### Passage shown
Segment Open

The model's input data includes weather data, evapotranspiration data, daily water consumption data, and historical reservoir data. In this section, we provide a detailed ex-planation of each parameter within each dataset and present comprehensive calculations along with Pearson's correlation values. We chose Pearson’s correlation due to several key advantages. First, it is widely recognized and used across various fields, which enhances the clarity and accessibility of our results. Second, Pearson’s correlation is particularly ef-fective when the normality assumption is met, offering greater efficiency compared to non-parametric methods like Spearman's or Kendall's correlation. Third, it is ideal for continuous interval or ratio data, where the differences between values are meaningful.

 

  1. Table 2 indicates thata there is a perfect correlation between occupancy levels and previous day. If this is correct, there aren`t changes day by day. I suppose that you rounded the value to 1. It’s better to includ more decimals like 0.99999 for these particular values.

 

Table 2 become Table3 in the study.

 

Some correlation values were greater than 0.999 but less than 1. Due to space constraints, these numbers were automatically rounded, resulting in some values appearing as 1 in the table. We have updated these values to 0.999 and increased the number of decimal places to three in Table 2.

 

  1. Tables 1 and 2 show strong correlations and possibly perfect correlations. How do you address multicollinearity?

Segment Closed

### Work to complete
Using the passage on reservoir data and Pearson's correlation, what are the answers to these questions?
(a) Which four kinds of data does the model's input data include?
(b) Which two correlations are named as examples of non-parametric methods?
(c) To what value were the correlation values that appeared as 1 due to rounding updated?

### Data records

Segment Open

Simulation summary

transition-state theory on ωB97M-V//r²SCAN+rVV10 with a CCSD(T) cluster correction predicts that the reaction N-H* + InMe3 → N-InMe2* + CH4 (first ligand exchange) on β-Si3N4(0001) with 6.0 NH2 and 6.0 NH per nm² (1.50 nm² cell) (remark: r2SCAN+rVV10 missed its lab check on barriers) has a log k (base 10, s⁻¹) referenced to the adsorbed state, T = 400 °C of 2.3.
transition-state theory on HSE06-D3(BJ)//r²SCAN+rVV10 predicts that the etch step *In + *PH + HF(g) + NH3(g) → *In-F + *PH-H + NH3(g) (HF splitting its H-F bond over In and PH, with NH3 as the proton's relay) on InP(100)-(2×2), ending in P dimers with one H each (cell area 1.39 nm²) (remark: not checked against measurements) has a common logarithm of the elementary-step rate constant in s⁻¹ at 25 °C, referenced to the adsorbed state of -2.4, a common logarithm of the elementary-step rate constant in s⁻¹ at 250 °C, referenced to the adsorbed state of 3.9 and a common logarithm of the elementary-step rate constant in s⁻¹ at 600 °C, referenced to the adsorbed state of 7.3.
transition-state theory on rev-vdW-DF2//r²SCAN+rVV10 predicts that the reaction SiH3CH3(g) → SiH2CH3* + H* (dissociative adsorption; SiH2CH3 goes to the Ge atom and H to the Si atom) at two bonded surface atoms (bare Si and bare Ge) on H-terminated Si(110) except at the reaction site (surface supercell of 1.25 nm²) (remark: r2SCAN+rVV10 missed its lab check on barriers) has a log k (base 10, s⁻¹) referenced to the adsorbed state, T = 800 °C of 10.0 and a log k (base 10, s⁻¹) referenced to the adsorbed state, T = 1000 °C of 10.4.
transition-state theory on HSE06-D3(BJ)//r²SCAN+rVV10 with a CCSD(T) cluster correction predicts that the reaction N-H* + SiCl4 → N-SiCl3* + HCl (first ligand exchange) on α-cristobalite SiO₂(101) surface with 4.9 NH₂/nm² (simulation cell of area 1.63 nm²) (remark: r2SCAN+rVV10 missed its lab check on barriers; the surface is metastable, as it has a lower form) has a decadic logarithm of the unimolecular rate constant (s⁻¹) for reaction of the adsorbed complex at 300 °C of 10.6 and a decadic logarithm of the unimolecular rate constant (s⁻¹) for reaction of the adsorbed complex at 400 °C of 11.0.
transition-state theory on HSE06-D3(BJ)//r²SCAN+rVV10 with a ωB97M-V cluster correction predicts that the reaction SnCl2(g) + H* → SnHCl2* (insertion in a surface bond) at a surface Si atom on H-terminated Si(110) (simulation cell of area 1.25 nm²) (remark: not checked against measurements) has a decadic logarithm of the unimolecular rate constant (s⁻¹) for reaction of the adsorbed complex at 800 °C of 4.4 and a decadic logarithm of the unimolecular rate constant (s⁻¹) for reaction of the adsorbed complex at 1000 °C of 5.7.
transition-state theory on ωB97M-V//r²SCAN+rVV10 gives the reaction O-TiCl3* + H2O → O-TiCl2(OH)* + HCl (co-reactant's ligand exchange; following O-H* + TiCl4 → O-TiCl3* + HCl; the grafted Ti is bonded to one O and one OH of the surface) on OH-terminated anatase TiO₂(001) with 4.7 terminal OH groups per nm² (surface supercell of 1.28 nm²) (remark: r2SCAN+rVV10 missed its lab check on barriers; a higher saddle may lie on the way; the barrier may be largely the molecule's release from another site) a log k (base 10, s⁻¹) referenced to the adsorbed state, T = 400 °C of 5.1.
transition-state theory on rev-vdW-DF2//r²SCAN+rVV10 gives the reaction Cl* + H* → HCl(g) (recombinative desorption) at the two atoms of one dimer (Si-Cl and C-H) on clean Si(001)-(2×1) apart from the reaction site (surface supercell of 2.36 nm²) (remark: r2SCAN+rVV10 missed its lab check on barriers; the products lie above the transition state) a log10[k(400 °C)/s⁻¹] of -6.0, a log10[k(600 °C)/s⁻¹] of -1.4, a log10[k(800 °C)/s⁻¹] of 1.5 and a log10[k(1000 °C)/s⁻¹] of 3.5.
transition-state theory on HSE06-D3(BJ)//r²SCAN+rVV10 predicts that the reaction N-H* + GaMe3 → N-GaMe2* + CH4 (first ligand exchange) on AlN(10-10), with one NH2 on each top Al and one H on each top N (0.93 nm² cell) (remark: r2SCAN+rVV10 missed its lab check on barriers) has a decadic logarithm of the unimolecular rate constant (s⁻¹) for reaction of the adsorbed complex at 100 °C of -5.0, a decadic logarithm of the unimolecular rate constant (s⁻¹) for reaction of the adsorbed complex at 200 °C of -1.2, a decadic logarithm of the unimolecular rate constant (s⁻¹) for reaction of the adsorbed complex at 300 °C of 1.3 and a decadic logarithm of the unimolecular rate constant (s⁻¹) for reaction of the adsorbed complex at 400 °C of 3.0.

Segment Closed

### Problem solution
(a) Weather data, evapotranspiration data, daily water consumption data, and historical reservoir data.
(b) Spearman's and Kendall's.
(c) 0.999.